General questions re: New heat pump or not.

chas045
11 years ago

I see that there are a lot of serious experts here and believe that you might be able to begin to point me and my thinking in the right direction to saving some money in the future. I heard that efficiencies have improved and replacement might actually create cost savings. However, after casual exploration, it sounds like it might take many, many years to see a gain.

Here are my specifics, to the extent that I understand them.
We live in central North Carolina near Raleigh and Durham. We are the 3rd home owner.
2300 sq ft two story house with uninsulated attic. 9 ft ceilings downstairs, open floor plan with an 18 foot entrance area. Upstairs is bedrooms with 8 foot ceilings.
Our house was built in 1999 and is what I would call semi-respectable builder grade. The house seems well insulated. We are in the country using propane with a 500 gal rented tank. The propane company said that newer houses in our subdivision have 250 gal tanks because the insulation appeared adequate.
I do not know how to determine our specific HVAC units, but they are probably basic builder grade. They are Goodman units. We have regular propane heat with electric air in the crawl space downstairs; and a heat pump in the unfortunately uninsulated attic for the second story. Ducting is via round flexable bulky insulated stuff. I suspect that the units were reasonable. We do have slight problems with the master bedroom which is on the longest run from the heat pump. It only gets one duct plus one in the master bath. I think we could easily add an additional duct because the attic is open (except for all our stored junk). Otherwise things heat and cool well.
I currently see that our electric rate is 10.4 cents/KWhr. I don’t know if it was a mistake, but our recent propane cost $2.00. It has been running around $2.80 although when we first got here in 2005 and perhaps 2006 it was under $2.00.

Unfortunately, we do have one problem. The heat pump appears to have a slow undetectable leak. I believe that we have had to add refrigerant twice, so it needs a boost every three years approximately.
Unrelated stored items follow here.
Computed values

- tetragonal YFeGe [No. 139]: r2SCAN R at λ = 450 nm 39 %, R at λ = 550 nm 42 %, R at λ = 633 nm 44 %, R at λ = 650 nm 45 %
- tetragonal Rh₂TiIn [No. 123]: r2SCAN R at λ = 450 nm 50 %, R at λ = 550 nm 49 %, R at λ = 633 nm 48 %, R at λ = 650 nm 47 %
First-principles data

LaYTa2O8 [No. 5] was studied in DFT (PBEsol), where its ΔH_f equals -3.3 eV/atom.
Within RPA@PBEsol, chromium disulfide [No. 164] (remark: doubtful: it includes the strain energy of another functional's geometry) is found to have a ΔH_f of -0.7 eV/atom.
MgTaAu6 [No. 123] was studied in HSE06 hybrid DFT, where its ΔH_f equals 0.0 eV/atom.
Within PET-OMat-S (machine-learned potential), Bi4SSeTe4 [R3m] (remark: doubtful: it includes the strain energy of another functional's geometry) is found to have a ΔH_f of -0.3 eV/atom.
Ba4Zr3S10 [No. 139] was studied in vdW-DF2 (remark: doubtful: it includes the strain energy of another functional's geometry), where its ΔH_f equals -2.1 eV/atom.
TaRu2Ni3Al4 [No. 99] was studied in DFT-LDA (remark: doubtful: it includes the strain energy of another functional's geometry), where its ΔH_f equals -0.6 eV/atom.
carbon dioxide [No. 136] was studied in DFT-LDA (remark: doubtful: it includes the strain energy of another functional's geometry), where its ΔH_f equals -1.4 eV/atom.
ZrFe2Sn [Fm-3m] was studied in PET-OMat-S (machine-learned potential), where its ΔH_f equals -0.2 eV/atom.
Ca2LaTaO6 [No. 148] was studied in SevenNet-l3i5 (machine-learned potential), where its ΔH_f equals -3.1 eV/atom.
Cd6SSeTe4 [No. 156] was studied in DFT (PBEsol), where its ΔH_f equals -0.4 eV/atom.
AgCu2Sn4 [No. 166] was studied in DFT-LDA, where its ΔH_f equals 0.0 eV/atom.
Within r2SCAN meta-GGA, strontium hafnium selenide [No. 38] is found to have a ΔH_f of -1.7 eV/atom.
PtNi2Te3Se3 [No. 146] was studied in r²SCAN+rVV10, where its ΔH_f equals -0.3 eV/atom.
Within r2SCAN meta-GGA, BaAg2Ga3 [No. 191] is found to have a ΔH_f of -0.3 eV/atom.
NaLi3O4 [No. 1] (P1-ordered) was studied in RPA@r²SCAN (remark: doubtful: it includes the strain energy of another functional's geometry), where its ΔH_f equals -1.5 eV/atom.
MgAu2SnS4 [No. 111] was studied in DFT-LDA (remark: doubtful: it includes the strain energy of another functional's geometry), where its ΔH_f equals -0.5 eV/atom.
Calculated properties

According to DFT-r2SCAN, interstitial N in Sn2GeSi in I-42d has a relaxation volume Ω<sub>rel</sub> of an interstitial nitrogen atom of 4.4 Å^3 and a change in total cell magnetisation on addition of one nitrogen atom of 0.98 μB.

r2SCAN run on GaIr2SrSi (P4/nmm, no. 129) finished: formation energy per atom = -0.83 eV atom⁻¹
r2SCAN run on In5ZrMg2 (I4/mmm, no. 139) finished: formation energy per atom = -0.14 eV atom⁻¹
r2SCAN run on Co2Mg2Si (P4/mbm, no. 127) finished: formation energy per atom = -0.11 eV atom⁻¹
r2SCAN run on Ni7Co (Fm-3m, no. 225) finished: formation energy per atom = 0.00 eV atom⁻¹
r2SCAN+U run on NiCoP2O8 (P21/m, no. 11) finished: formation energy per atom = -1.84 eV atom⁻¹
r2SCAN run on GaInIr2Fe2Ti2 (P-4m2, no. 115) finished: formation energy per atom = -0.48 eV atom⁻¹
r2SCAN run on SnCo3N (Fd-3m, no. 227) finished: formation energy per atom = 0.04 eV atom⁻¹
r2SCAN+rVV10 run on AlLa2CaN (P4/mmm, no. 123) finished: formation energy per atom = -0.86 eV atom⁻¹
First-principles data

Crystal; Symmetry; Theory; Mean atomic volume [A^3/atom]
CuScSe2; P3m1; PBEsol; 20.3
Co-Ni-Pd compound Co2NiPd; P4/nmm; PET-OMat-S (machine-learned potential); 12.0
compound; symmetry; system; theory; calculated band gap [eV]
AlGaInP3(11-20) surface; P3m1, #156; 6.0 Å thick film; HSE06@PBE; 1.30
SnGeSeTe; Pm; sheet, 1 layer; rev-vdW-DF2; 0.52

At the PBE+U level, MgCoO2(100) surface (Pmn21) (4.9 Å film) (remark: not the ground state) shows an electron affinity (EA) of 3.22 eV.
According to GGA-PBE, tetragonal ZrO2(100) surface (9.0 Å film) has an electron affinity (EA) of 2.06 eV. Experimentally, ZrO2 (phase not stated) has an electron affinity of 2.5 eV.
At the GGA-PBEsol level, a free-standing 2D crystal of GePtS2Se2 (P2/m) (2 layers) shows an electron affinity (EA) of 4.88 eV.
According to SCAN, NaSbSeTe(11-20) surface (R3m) (4.2 Å film) has an electron affinity (EA) of 2.89 eV.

Computed values

Calculations on Al2AsInP2 in No. 8 with PET-OMat-S (machine-learned potential) yield an average volume per atom of 23.4 Å^3/atom.

Calculations on Ag2BaGeSe4 in No. 121 with SevenNet-l3i5 (machine-learned potential) yield an average volume per atom of 27.9 Å^3/atom. Measurements on Ag2BaGeSe4 (I222) find a volume of 26.44 Å³/atom (diffraction).

Calculations on GeSiTi10 in No. 12 with r2SCAN meta-GGA yield an average volume per atom of 16.3 Å^3/atom.

Calculations on SSbScSe2 in No. 6 with rVV10 yield an average volume per atom of 26.1 Å^3/atom.

With DFT-LDA, we obtain for BCGa2Zr8 in No. 89 an average volume per atom of 17.0 Å^3/atom.

With vdW-DF-cx, we obtain for CdHgZn2S4 in I-4 an average volume per atom of 22.7 Å^3/atom.

With HSE06+D3(BJ), we obtain for Hf4SSe7 in No. 6 an average volume per atom of 23.7 Å^3/atom.

Calculations on BiCaMgPSr in No. 36 with DFT (PBEsol) yield an average volume per atom of 28.5 Å^3/atom.

Calculations on Co3Fe2Ni3 in No. 2 with r2SCAN meta-GGA yield an average volume per atom of 11.0 Å^3/atom.

Calculations on Ag6AlGaSn8Sr4 in No. 121 with DFT (PBEsol) yield an average volume per atom of 24.6 Å^3/atom.

Calculations on MgPdRhZn in No. 216 with r2SCAN meta-GGA yield an average volume per atom of 14.2 Å^3/atom.

With r2SCAN meta-GGA, we obtain for NiSiTa in No. 189 an average volume per atom of 13.3 Å^3/atom.

With r2SCAN meta-GGA, we obtain for Pt2Ni3 in Pm an average volume per atom of 12.8 Å^3/atom.

With r2SCAN meta-GGA, we obtain for Cu2Ni3Pt2Rh in No. 12 an average volume per atom of 12.4 Å^3/atom.

With EAM (force field), we obtain for Ag2Al15NiTi3 in No. 8 (remark: doubtful: it relaxed to a cell whose proportions differ from the given one's by over 8%) an average volume per atom of 16.7 Å^3/atom.

Calculations on Cu2Mg2Sn2Sr in No. 166 with r2SCAN meta-GGA yield an average volume per atom of 22.5 Å^3/atom.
DFT results

Q: What does r2SCAN give for orthorhombic Co3Pd2Ni (space group Imma)?
A: The cell volume per atom is 12 Å3/atom.

Q: What does PBEsol give for rutile VO2 (space group P42/mnm) (uniaxial strain ∥ [110]: +2.4%)?
A: The cell volume per atom is 10 Å3/atom.
Experiment gives unstrained VO2 (P42/mnm) a volume of 9.77 Å³/atom (diffraction).

Task: estimate the r2SCAN result for tetragonal ordered LiBr0.5I0.5 (space group P4/mmm).
Answer: cell volume per atom 24 Å3/atom

Q: What does MACE-MPA-0 (machine-learned potential) give for tetragonal LaNb2Si2C (space group P4/mmm)?
A: The cell volume per atom is 18 Å3/atom.

Task: estimate the MACE-MPA-0 (machine-learned potential) result for trigonal Zr3Pd4In2 (space group P-3m1).
Answer: cell volume per atom 19 Å3/atom

Task: estimate the LDA result for tetragonal Fe2Co5Ni2Si (space group P4/mmm).
Answer: cell volume per atom 10 Å3/atom

Q: What does HSE06 give for rhombohedral ordered AlAs0.375Sb0.625 (space group R3m) (R3m-ordered, unlike-pair fraction 12%)?
A: The cell volume per atom is 27 Å3/atom.

Task: estimate the TM result for tetragonal VIrCoGe (space group P4mm).
Answer: cell volume per atom 13 Å3/atom

Task: estimate the PBEsol result for hexagonal SrO (space group P63/mmc) ((11-20) in-plane biaxial strain of -2%).
Answer: cell volume per atom 16 Å3/atom
In experiments on unstrained SrO (Fm-3m), the volume is 17.18 Å³/atom (diffraction).

Q: What does r²SCAN+rVV10 give for rhombohedral Na4Co3IrTe8 (space group R-3m)?
A: The cell volume per atom is 28 Å3/atom.

Q: What does MACE-MPA-0 (machine-learned potential) give for orthorhombic Al2SiO5 (space group Cmcm)?
A: The cell volume per atom is 9 Å3/atom.
Measurements on Al2SiO5 (P-1) find a volume of 9.19 Å³/atom (diffraction).

Task: estimate the PBEsol result for X2-Y2SiO5 (space group C2/c).
Answer: cell volume per atom 13 Å3/atom
Experiment gives it a volume of 13.83 Å³/atom (diffraction).

Task: estimate the r2SCAN result for tetragonal Mn2Cu9Sb (space group P4/mmm).
Answer: cell volume per atom 13 Å3/atom

Task: estimate the EAM (force field) result for tetragonal Fe3CoPd2Ni6 (space group P4mm) ((110) in-plane biaxial strain of +1.5%).
Answer: cell volume per atom 12 Å3/atom

Task: estimate the rigid-ion Morse (force field) result for monoclinic Mg2SnO4 (space group C2/m) (uniaxial strain ∥ [100]: +0.75%).
Answer: cell volume per atom 12 Å3/atom

Q: What does r2SCAN give for VRh3 (space group Pm-3m) (+0.8% biaxial strain in the (001) plane)?
A: The cell volume per atom is 14 Å3/atom.
Measurements on unstrained VRh3 (Pm-3m) find a volume of 13.55 Å³/atom (diffraction).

| Crystal | System | Functional | Remark | Hf 4f7/2 BE shift from the substrate signal [eV] |
|---|---|---|---|---|
| amorphous HfO2 with 6.7 OH per nm² | surface Hf atom (bonded to 6 O, and to N of the adsorbate; 3.2 Å below the adsorbate-free surface's top heavy atom) beside intact adsorbed NMe3, coverage 0.84 per nm² | HSE06 ΔSCF on r2SCAN+rVV10 geometries | its lab check passed, but had no case like this; one small patch, and a learned potential made the glass; less sure for a transition metal in a compound | 0.27 |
r2SCAN predicts that InGa3P3As (R3m) (-1.5% biaxial strain in the (0001) plane, other dimensions held) (remark: without LO-TO splitting) has a highest Γ-point phonon frequency of 380 1/cm. LDA gives HfNScSn (P-6m2, no. 187) a density of states within about 0.2 eV of the Fermi energy of 0.354 states/eV per atom. HSE06 predicts that AlCoIrZr (F-43m, no. 216) (+2.4% equibiaxial strain in (001)) has a frequency of the lowest Γ-point optical mode (negative values denote imaginary frequencies) of 148.4 1/cm. MACE-MPA-0 (machine-learned potential) gives OSrTeZn (P6<sub>3</sub>mc, no. 186) (+0.75% equibiaxial strain in (10-10)) an elastic strain energy of 0.622 meV/atom and an average in-plane normal stress (+ tensile, − compressive) of 0.548 GPa. r2SCAN gives PtS<sub>6</sub>SnTi (R3, no. 146) an average electron effective mass of 1.22 m_0. AM05 gives AlSH (P-6m2) a density of states within about 0.2 eV of the Fermi energy of 0.163 states/eV per atom and a mean Fermi velocity ⟨v<sub>F</sub>⟩ of 7.665 10⁵ m/s. LDA gives NiSi (P63/mmc) (remark: doubtful: it includes the strain energy of another functional's geometry) a relative energy E<sub>rel</sub> (reference: Pnma structure) of 546.9 meV/atom. HSE06+BSE gives orthorhombic tridymite (O<sub>2</sub>Si) (C222<sub>1</sub>, no. 20) (-1% equibiaxial strain in (001)) an E<sub>b</sub>^exc of the direct-exciton ground state of 1.351 eV and a RI at 589 nm (incl. excitons) of 1.546. In experiments on unstrained O2Si (quartz, P3121), the refractive index is 1.544 (at 589 nm, birefringent). In experiments on unstrained O2Si (α-quartz, P3121), the exciton binding energy is 0.6 eV (single crystal, approximate, absorption edge minus first exciton peak).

While I have never enjoyed the cost of a service call, I don’t recall thinking the ‘freon’ added that much to the bill. I suspect we are coming up on a third year! Vendors are saying that limits on R22 or whatever are causing the cost of refrigerant to increase dramatically. I noticed that some are selling tanks of the stuff on craigslist for more than Amazon so I guess something is going on. I would think that if prices were really that bad, that HVAC guys would be taking their equipment to junk yards or the curb and pumping out any white thing they saw sitting there. So what is actually going on here??

So, here are the actual questions: Is this slow leak a real concern considering the ‘possible’ lack of R22? Combining with efficiency, does it make good or obvious sense to get a new unit? Regarding heat, the heat pump gets less use because the downstairs unit’s rising heat takes over after the morning chill is off (we drop the units to 60 at night). I don’t suppose it is very efficient when it is below 30 anyway which it often is during winter. It gets a workout in the summer!!
Would DIY insulating the attic, which wouldn’t be that hard since it is essentially open, be particularly useful? Anything else I'm missing?